The young wife should take not less, but more pains to make herself as attractive after as before marriage. A soiled ribbon, an untidy toilet, may seem trifling things, but they tell much of the esteem in which she holds her husband and her home. Not less but more care is needed to retain the love and respect of the man of her choice, than to win it. The pretty dress, the color of the ribbon, the manner of dressing the hair, are not affected, but chosen deliberately because she knows they are pleasing to him.
She should be the willing mother of his children. Marriage comprehends not only wifehood, but motherhood.
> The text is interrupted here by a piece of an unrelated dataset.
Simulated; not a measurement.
{"formula": "CuRuF5", "space_group": "Imm2", "property": "Bader charges", "method": {"name": "r²SCAN, with Bader's analysis of the density", "program": "our DFT code", "known_error": "In our tests on over 100 crystals, our DFT code's and VASP's mean charges of an element differed by 0.01 e in the median, and by about 0.3 e at most, in perchlorates, where our DFT code's match a calculation with all the electrons."}, "notes": ["A Bader charge is not an oxidation state: in a salt it's usually smaller, and in an alloy it also counts how the atoms share the space.", "Our own script averages the atoms' charges, and gives any maximum of the density on a bond between two like atoms of a non-metal or metalloid to those atoms.", "Electrons between the atoms, as in an electride, count as an atom's unless the density has a maximum there.", "The remaining notes are on the crystal's structure and ground state.", "Without a U, r²SCAN can turn an insulating oxide or halide with moments into a metal.", "r²SCAN can give a metal moments that are too large, or that the real one lacks, and can choose the wrong order."], "caution": "The crystal's structure or ground state is in some doubt; see the notes after the results.", "values": {"mean_charges_e": {"Cu": 1.22, "Ru": 2.04, "F": -0.65}, "mean_basin_volumes_Å3": {"Cu": 11.6, "Ru": 11.4, "F": 14.6}}, "structure": {"cell": {"a": 6.435, "b": 7.603, "c": 3.934}, "sites": [["Cu", "2a", 0, 0, 0], ["Ru", "2b", 0, 0.5, 0.0635], ["F", "2b", 0, 0.5, 0.5636], ["F", "4c", 0.199, 0, 0.5611], ["F", "4d", 0, 0.2446, 0.0835]], "relaxed_in": "r²SCAN", "starting_structure": "a calculated one from the Alexandria database"}, "ground_state": {"method": "r²SCAN", "program": "our DFT code", "energy_above_hull_meV_per_atom": 90, "magnetic_order": "ferromagnetic"}, "notes_on_the_results": {"notes": ["The remaining notes are on the crystal's structure and ground state.", "The ground state leaves out spin–orbit coupling, which is strong on Ru, and can change or remove the moments, and with them the order and any gap."]}, "run_times": {"this_property": ["Our DFT code, r²SCAN single point with Bader charges (7 atoms, 1,152 k-points, spin-polarised): 41 s on 16 vCPUs (AMD EPYC)."]}}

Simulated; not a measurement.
{"formula": "KUS3", "space_group": "Pm-3m", "property": "band gap", "method": {"name": "HSE06, without phonons or spin–orbit coupling", "program": "dft", "known_error": "We have no test on such magnets, and in our tests on four magnetic dioxides of actinides HSE06 missed the measured gap by 0.3 eV on average."}, "notes": ["Whether the gap is direct is judged in the zone of the magnetic cell, which is twice as large as the crystal's primitive cell and folds its bands.", "HSE06 with spin–orbit coupling isn't set up here for magnets.", "Spin–orbit coupling, which is left out, splits a partly filled f shell, and may change this gap markedly.", "The remaining notes are on the crystal's structure and ground state.", "A partly filled 5f shell has several states in r²SCAN, and a calculation can end in one that is up to 0.1 eV per atom above the lowest, with another gap and another ranking of the magnetic orders.", "The ground state's moments on uranium are the spins alone, without the orbital moments that spin–orbit coupling brings. The real moments on uranium, and their order, may be quite different, or they may vanish.", "r²SCAN puts the filled 5f levels of uranium too high and the empty ones too low, so the real gap may be much wider than r²SCAN's.", "r²SCAN+rVV10 can choose the wrong magnetic order, or give one to a crystal that really has none."], "values": {"band_gap_eV": 1.6, "gap_type": "direct", "least_direct_gap_eV": 1.6, "band_gap_with_spin_orbit_eV": null}, "structure": {"cell": {"a": 5.17}, "sites": [["K", "1a", 0, 0, 0], ["U", "1b", 0.5, 0.5, 0.5], ["S", "3c", 0, 0.5, 0.5]], "relaxed_in": "r²SCAN+rVV10", "starting_structure": "a calculated one, made by putting other elements into a structure from the Materials Project or the Crystallography Open Database and relaxing it with the learned potential PET-OMat"}, "ground_state": {"method": "r²SCAN+rVV10", "program": "dft", "energy_above_hull_meV_per_atom": 13, "band_gap_eV": 1.02, "magnetic_order": "antiferromagnetic"}, "run_times": {"this_property": ["HSE06 single point with band energies, 2 runs (10 atoms, 3×3×3 k-mesh, bands at 3 k-points, spin-polarised): 69 s to 3.5 min each on 16 vCPUs (AMD EPYC).", "PBEsol+U single point, 3 runs (10 atoms, 2×2×2 k-mesh, spin-polarised): 5 to 8 s each on 4 vCPUs, summing to 19 s.", "PBEsol+U search for the lowest filling of the orbitals (10 atoms, 2×2×2 k-mesh, spin-polarised, light settings): 53 s on 4 vCPUs (AMD EPYC).", "Together these used 80 vCPU-minutes."]}}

To-day this is hardly believed by the many, and we may well mourn it as fatal, not only to the future of the American race, but to the best and highest interests of the home.
She should seek to keep pace with him in his mental growth, and never for a moment think that she is advancing his highest interests when she is denying herself that which would contribute to her development in order that he may advance. The marriage contract is not so one-sided a matter as this. Everything is for the interests of both, not one alone. There is something heroically pathetic in the story of Nasby’s Hannah Jane, but something perniciously unjust and blameworthy as well. Many a divorce has come from such blind neglect of self, that the interests of the husband may be advanced. “Incompatibility,” is the plea, a word full of tears, when discovered after years of married life.
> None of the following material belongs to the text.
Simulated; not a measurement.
{"formula": "La2InSn", "space_group": "Imma", "property": "magnetic moments under pressure", "method": {"name": "r²SCAN, from cells of slightly less and more volume with the shape and atoms relaxed, at 0 K", "program": "dft", "known_error": "In our tests of r²SCAN on three strongly magnetic metals, the net moment's fall with pressure was within 12% of the measured one in two of them, but three times too small in YFe₂, and in 29 crystals whose d ln m/d ln V was 1 or more, another meta-GGA found no magnetic order in half, and typically differed by a factor of two in the rest."}, "notes": ["The values leave out spin–orbit coupling."], "caution": "Some of these results are doubtful; see the notes after them.", "values": {"log_moment_slope_with_log_volume": 0.25, "hydrostatic_bulk_modulus_GPa": 53.5}, "structure": {"cell": {"a": 7.11, "b": 9.16, "c": 7.417}, "sites": [["La", "8g", 0.25, 0.0296, 0.25], ["In", "4e", 0, 0.25, 0.5438], ["Sn", "4e", 0, 0.25, 0.9567]], "relaxed_in": "r²SCAN", "starting_structure": "a calculated one from the Alexandria database"}, "ground_state": {"method": "r²SCAN", "program": "dft", "energy_above_hull_meV_per_atom": 63, "magnetic_order": "antiferromagnetic"}, "notes_on_the_results": {"notes": ["With 2% less and more volume (steps of 0.02 in ln V), and the shape and atoms relaxed, in the same magnetic order, the pressure changes by +1.11 and −1.02 GPa, which is a bulk modulus of 53.5 GPa. Each 1% of volume changes a by 0.45%, b by 0.23% and c by 0.32%.", "The integral of the spin density's size, which is 0.14 μB per atom, changes by −0.60% when squeezed and by +0.39% when stretched, so d ln m/d ln V is 0.25.", "Its elastic constants didn't settle whether the structure is mechanically stable, and these results are for it with its symmetry kept.", "The remaining notes are on the crystal's structure and ground state.", "Another structure of this formula, one from Alexandria in space group Amm2, lies 54 meV per atom below the crystal.", "Only some starts reach its moments, and DFT often gives such a metal moments that the real one lacks, so this one's may not be real."]}, "run_times": {"this_property": ["r²SCAN relaxation in a fixed cell, 8 runs (8 atoms, 7×7×7 k-mesh, spin-polarised): from 16 s (1 step) to 2.1 min (3 steps) on 16 vCPUs, summing to 7.2 min."]}}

The thoughtful husband will never allow such self-abnegation on the part of the wife. What he reads, she should read; and if she have not the time, he should read it aloud, while her hands are busy with the household cares. I remember well hearing Mrs. Livermore say, that she had her husband to thank for much of her mental growth, and varied information. “He was determined,” she said, “that I should read everything that he read; and many times in our little parsonage in a western state, when I was busied about the work of the home, he would come out into the kitchen, heated as hot as the fiery furnace, and read to me the book he was enjoying.”
In the line of intellectual development there is a danger that must be guarded against. In this day of literary clubs and reading circles, the ambition to excel and keep pace with other women in mental culture, will prove a snare if not guarded against.
All that the wife can do in outside work, while not neglecting the higher duties of home and heart, will only freshen and brighten her for companionship, and give her glimpses, yes, extended views, of the world and its doings, that will serve to broaden her horizon, and bring her in closer touch with her husband in his wrestlings with the affairs of life.
The words of the wise man are not obsolete, and are as timely to-day as when written. “Who can find a virtuous woman? for her price is far above rubies. The heart of her husband doth safely trust in her, so that he shall have no need of spoil. She will do him good and not evil all the days of her life. Strength and honor are her clothing; and she shall rejoice in time to come. She openeth her mouth with wisdom, and in her tongue is the law of kindness; she looketh to the ways of her household, and eateth not the bread of idleness. Her children arise up and call her blessed, her husband also, and he praiseth her. Many daughters have done virtuously, but thou excelleth them all.”
A converted heathen said of his wife, “I do thank God for my Christian wife. She has been such a help to me. I nearly always take her advice. In fact I may just as well tell you that I always take it, she is so wise.”